Lafayette Visits the Slaveholding South
In February 1825, Lafayette began a swing through the South where he came face-to-face with slavery, which he fervently opposed. “Lafayette was an abolitionist, but during the tour he becomes the embodiment of national unity,” Icher says. “Lafayette is a national guest, and he doesn’t want to offend his hosts.”
While he minded his words in public, Lafayette didn’t shy away from denouncing slavery in private conversations during his extensive stays at the Virginia estates of slaveholders Madison and Jefferson, with whom he had drafted the Declaration of the Rights of Man and of the Citizen. Following riverboat voyages up the Mississippi and Ohio Rivers and a visit to Niagara Falls, Lafayette traveled the nearly completed Erie Canal en route to laying the cornerstone for a monument at Bunker Hill on the battle’s 50th anniversary.
Six-Year-Old Walt Whitman Meets Lafayette
Spending the Fourth of July at a library dedication in Brooklyn, the Revolutionary War hero picked up a six-year-old boy and carried him down into the excavation site for the groundbreaking ceremony. “I remember that he pressed my cheek with a kiss as he sat me down—the childish wonder and nonchalance during the whole affair at the time—contrasting with the indescribable preciousness of the reminiscence since,” future poet Walt Whitman later recalled.
On September 7, 1825, a day after President Adams hosted a state dinner in honor of Lafayette’s 68th birthday, “The Nation’s Guest” bid a final goodbye to his hosts at a White House ceremony: “God bless the American people, each of their states, and the federal government. Accept this patriotic farewell of an overflowing heart; such will be its last throb when it ceases to beat.” After tearfully embracing Adams, Lafayette boarded a coach that paraded to the Potomac River where the newly christened frigate USS Brandywine awaited to take him home after his 6,000-mile journey.

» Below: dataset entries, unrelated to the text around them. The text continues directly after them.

Formula, Symmetry, Case, Method, Remark, Result
Li5Be4Ga3Cu2S12, #121, -, ML-r2SCAN+rVV10, -, hole effective mass mp* 1.86 m0
non-crystalline Hf0.92Al0.08O0.784N0.784, -, -, ML-r2SCAN+rVV10, a learned potential made the glass, Young's modulus E 167 GPa
PdAu3Bi2 (0001) surface, #166, -, ML-r2SCAN+rVV10, -, surface energy 0.91 J/m2
"InP/Ga0.9375Al0.0625Sb heterostructure, strained to InAs (001)", -, -, ML-HSE06+SOC, this method failed a lab check, ΔEc (Al0.0625Ga0.9375Sb relative to InP) 0.50 eV
non-crystalline Si0.67Al0.33O0.995N0.56, -, -, ML-DFT-r2SCAN, a learned potential made the glass, estimated energy gap including band tails 3.66 eV
Ag (111)/WSi2N4 monolayer contact, -, -, ML-r2SCAN+rVV10 with HSE06 band edges, this method failed a lab check, ΦBn 0.67 eV
Co3Cu5In16, P422, "Cu and Co on each other's sites, charge: 0", ML-DFT-r2SCAN, -, close anti-site pair energy 0.10 eV
La3Ga3Ni2, #63, -, ML-DFT-r2SCAN, -, ΔHf -0.56 eV per atom
Na4U2Sb2TeSe10, #2, -, ML-DFT-r2SCAN, -, bulk modulus 25.6 GPa
BaTa2In9, #20, -, ML-DFT-r2SCAN, -, estimated VBM–CBM gap 0.00 eV
SmAuSb2 (1 1 2) surface, #129, -, ML-DFT-r2SCAN, -, surface energy 0.72 J/m2
BaYCuTeSe2, #63, -, ML-r2SCAN+rVV10, -, electron band mass 0.62 m0
SrIn2P2, #194, "C_P, at the allowed chemical potentials that minimize its formation energy", ML-r2SCAN+rVV10 with HSE06 band edges, further charges may be stable, defect formation energy E^f for a mid-gap Fermi level 1.84 eV
DyZn2Si2, I4/mmm, -, ML-DFT-r2SCAN, -, room-temperature resistivity 18.8 micro-ohm cm
non-crystalline (SiO2)0.772(Al2O3)0.087(SnO2)0.141, -, -, ML-r2SCAN+rVV10, a learned potential made the glass, Young's modulus E 72 GPa
CdBe2Se3, #43, H_i, "an ML model of the study of a defect (r2SCAN, against HSE06's band edges)", further charges may be stable, defect formation energy at mid-gap under the most favorable growth conditions 2.03 eV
ML-r2SCAN gives Ca1 In2 Pt5 (I4/mmm, no. 139) a V/N of 17.5 Å^3/atom.
ML-r2SCAN gives Ba1 H9 Mn1 (P6₃/mmc, no. 194) a hole effective mass along the c axis of 2.90 m_0.
ML-r2SCAN predicts that Cu2 O3 Ra1 (C222₁, no. 20) has a V/N of 15.1 Å^3/atom.
ML-r2SCAN+rVV10 predicts that As5 Re1 Sn4 (I4/mmm, no. 139) has a Poisson's ratio ν of 0.257.
ML-r2SCAN and r2SCAN+rVV10 gives As2 Ca1 Mg1 Sr1 (Cmc2₁, no. 36) an optical refractive index of 2.78.
ML-r2SCAN predicts that Ba7Ni3Ge6C4 (P-43m) has an imaginary part of the dielectric constant due to interband transitions at 1.25 eV of 12.3.
ML-r2SCAN predicts that neutral Vac_Ba in Ba3 O6 Rh1 Sc1 (R3̄c, no. 167) (at the Ba-rich extreme) has an unrelaxed defect formation energy of 7.9 eV.
ML-r2SCAN+U predicts that La3 Mo1 O7 (P2₁2₁2₁, no. 19) has a hole DOS effective mass of 8.2 m_0.
ML-r2SCAN predicts that Re2 S6 Sn1 (P3̄1m, no. 162) has a total magnetic moment per atom of 0.000 μ_B/atom.
ML-r2SCAN+rVV10 with HSE06 band edges gives an YScO₃ (001)/KNdS₂ (101̄4) heterostructure (remark: 4f levels left out) a conduction-band edge of YScO₃ above that of KNdS₂ of 2.39 eV.
ML-r2SCAN predicts that Mg2Ti3VS8 (Cm) has a maximum ρλ over the transport axes of 345 ×10⁻¹⁶ Ω m².
ML-r2SCAN+rVV10 shifted to the HSE06 gap gives H1 S2 Sc1 (Pc, no. 7) a static electronic birefringence of 0.133.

AuCu2Ge2 (space group I4_1/amd) | ML-r²SCAN | smallest eigenvalue of the unscreened plasma frequency tensor 5.36 eV
PdBaSb2 (space group Cmcm) | ML-r2SCAN+rVV10 | smallest eigenvalue of the unscreened plasma frequency tensor 2.23 eV
Ga3InCa3 (space group C2/m) | ML-r²SCAN | smallest eigenvalue of the unscreened plasma frequency tensor 2.11 eV
Au3InSr2 (space group Cm) | ML-r²SCAN | smallest eigenvalue of the unscreened plasma frequency tensor 3.10 eV
Ba2BIr (space group P2_1/m) | ML-r²SCAN | smallest eigenvalue of the unscreened plasma frequency tensor 1.62 eV
Ca2AlAu4Si3 (space group P-4m2) | ML-r²SCAN | smallest eigenvalue of the unscreened plasma frequency tensor 5.32 eV
Pd3IrFeMn3 (space group P4/mmm) | ML-r²SCAN | smallest eigenvalue of the unscreened plasma frequency tensor 2.74 eV
NiIrRuTa (space group Pmmm) | ML-r²SCAN | smallest eigenvalue of the unscreened plasma frequency tensor 4.59 eV
La5CoAg4 (space group P4/mmm) | ML-r²SCAN | smallest eigenvalue of the unscreened plasma frequency tensor 2.78 eV
GaAl4Sc2P3 (space group P-4m2) | ML-r²SCAN | smallest eigenvalue of the unscreened plasma frequency tensor 2.13 eV
MoNi3CoTi8Zr (space group P-3m1) | ML-r²SCAN | smallest eigenvalue of the unscreened plasma frequency tensor 2.20 eV
PtPd3 (space group Cmcm) | ML-r²SCAN | smallest eigenvalue of the unscreened plasma frequency tensor 5.47 eV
Estimates, from a fitted model

# ML-estimated electronic dielectric constant; ML-estimated thermal conductivity λ [W/(m K)]; ML-estimated modulus of compression [gigapascals]; ML-estimated band gap [eV]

The Legacy of Lafayette's Tour
Although Lafayette never returned to America, his name has endured on cities, streets and public spaces including the one across the street from the White House that was renamed Lafayette Square during the general’s visit.
Icher says Lafayette’s trip also left another legacy. “He confirmed to Americans that they were a great people and that they had a great revolutionary experiment at a time when they really needed it,” he says. “An endorsement from Lafayette in 1824 went a long way to reassure Americans about the viability of their country.”
Lafayette returned to France with numerous gifts, renewed memories and a bag full of earth shoveled from Bunker Hill. When the 76-year-old Marquis died in 1834, his son scattered that dirt atop his coffin in a Paris cemetery so that “The Hero of Two Worlds” could be laid to rest in both American and French soil as he had requested.